They featured, subconsciously it would seem, women with an Asian look. The models,
in accordance with the times, were all Caucasians, but their eyes and their eye
make-up caused them to have an Asian look.
The editors confined this look to highly fashionable women. The ordinary females
who appeared in toothpaste ads continued to look like majority Americans. I found
this provocative because during the war GIs created a clear contrast between the
American-but-really-Japanese Tokyo Rose and the all-American girl back home. But
lest I get ahead of myself, take a look at the following pictures, all from 1940-41, and
decide whether you see what I see. For example, this ordinary shoe ad:
In theory, the ad shows two women who differ only in their taste in shoes. One likes
simple shoes and the other, fashionable unusual shoes. So in theory any two models
would do. In fact, to my eye the woman who "seeks simplicity" looks American and the
woman who "demands drama" looks Asian. Obviously she's not, but her eyes
especially make her look as though she could have come from Japan.

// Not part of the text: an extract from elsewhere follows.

Within r2SCAN+SOC, copper metaborate CuB2O4 is found to have a spin magnetisation of 0.13 T.
Within r2SCAN+SOC, cubic HfCoRhSn in F-43m is found to have a spin magnetisation of 0.36 T.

I have not developed this thesis based on one shoe ad. Below are 7 covers from
Harper's Bazaar and Vogue in 1940-41. (Several exhibits on this page also appeared in
TR/AP but the website allows a much larger, clearer image.) To me the cover models
all look Asian except for the very first, the woman with the long blond hair. But she's
pulling her eyes back as if she hopes to appear that way anyway.
The designers of these covers, in my opinion, were conscious of their intentions,
whereas the pre-war photographers and editors were not. But I will let you decide.
Consider these photographs from inside the fashion magazines. "Vogue's eye view of
Vogue 1941" set the standard. In other issues, Caucasian models stared into mirrors
and pulled their eyes back to see how they'd look with less round eyes. Makeup
artists and photographers conspired to disguise models' epicanthic fold (the fold that
separates the eyelid into upper and lower), which gave the women the appearance of
young Asians. Even mannequins looked Asian to me.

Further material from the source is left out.